# [Text provided]

+ + + + +

\documentclass[letterpaper,11pt]{article}
\usepackage{algorithm}
\usepackage[noend]{algpseudocode}
\usepackage{amsmath}
\usepackage{enumitem}
\usepackage{hyperref}
\usepackage[most]{tcolorbox}
\usepackage[margin=1in]{geometry}
\renewcommand{\theenumi}{\alph{enumi}}
\renewcommand{\labelenumi}{\theenumi)}
\renewcommand{\theenumii}{\roman{enumii}}
\renewcommand{\labelenumii}{(\theenumii)}
\begin{document}
\title{{\bf Problem Set 3 Solutions} }
\author{Name: TODO}
\date{}
\maketitle
\section*{Collaborators}
TODO: List collaborators, if any.

+ + + + +

# [Instructions for the task]
In the LaTeX source for "Problem Set 3 Solutions", what margin is set through the geometry package?

+ + + + +

Calculated properties

4H-SiC, H_i-Mg_Si complex, 4H polytype, -1 charge state, Si site with 4 C neighbors at 1.88–1.89 Å; r2SCAN (remark: such values missed their lab check); ΔEB(Si 2p) relative to the perfect crystal (initial state, mean of 2 atoms 3.1 Å from the defect centre): -0.61 eV; initial-state Si 2p core-level binding energy shift relative to the pristine crystal, averaged over 2 atoms at 3.3 Å from the defect center (lower value of 2 inequivalent site types at that distance): -0.62 eV; Si 2p BE(defective) − BE(pristine), initial state only, single atom, higher-valued of 2 kinds of site at 3.3 Å from the defect centre: -0.53 eV; ΔEB(C 1s) relative to the perfect crystal (initial state, mean of 2 atoms 3.3 Å from the defect centre): -0.26 eV; ΔEB(C 1s) w.r.t. perfect bulk (initial-state approx., 1 atom, 3.5 Å from defect center): -0.19 eV; ΔEB(Si 2p) relative to the perfect crystal (initial state, mean of 2 atoms 3.5 Å from the defect centre): -0.58 eV
β-Si3N4, V_N-P_Si complex, charge state 0, at the N site coordinated by 3 Si at 1.73–1.74 Å; r2SCAN (remark: such values missed their lab check; the frozen core may make Si's shifts 10 to 20% too large); ΔEB(Si 2p) w.r.t. perfect bulk (initial-state approx., 1 atom, 4.4 Å from defect center): -0.25 eV; ΔEB(Si 2p) w.r.t. perfect bulk (initial-state approx., 1 atom, 5.2 Å from defect center): -0.27 eV
zincblende Si0.5Ge0.5 [F-43m, no. 216], H_i-V_Si complex, chemically ordered alloy, defect charge -3; r2SCAN (remark: such values missed their lab check; one k-point can split like atoms by about 0.3 eV; the frozen core may make Si's shifts 10 to 20% too large); ΔEB(Si 2p) w.r.t. perfect bulk (initial-state approx., 1 atom, 3.5 Å from defect center): -0.67 eV; ΔEB(Si 2p) relative to the perfect crystal (initial state, mean of 2 atoms 3.6 Å from the defect centre): -0.67 eV; ΔEB(Si 2p) relative to the perfect crystal (initial state, mean of 2 atoms 3.8 Å from the defect centre): -0.88 eV; ΔEB(Si 2p) relative to the perfect crystal (initial state, mean of 4 atoms 3.9 Å from the defect centre): -0.88 eV; ΔEB(Si 2p) w.r.t. perfect bulk (initial-state approx., 1 atom, 4.2 Å from defect center): -0.90 eV; ΔEB(Si 2p) relative to the perfect crystal (initial state, mean of 2 atoms 4.3 Å from the defect centre): -0.90 eV
alpha-quartz SiO2 [P3221], B on Si's site next to interstitial Na, charge 0; r2SCAN (remark: such values missed their lab check); ΔEB(Si 2p) w.r.t. perfect bulk (initial-state approx., 1 atom, 4.1 Å from defect center): 0.48 eV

+ + + + +

# [Task response]
1in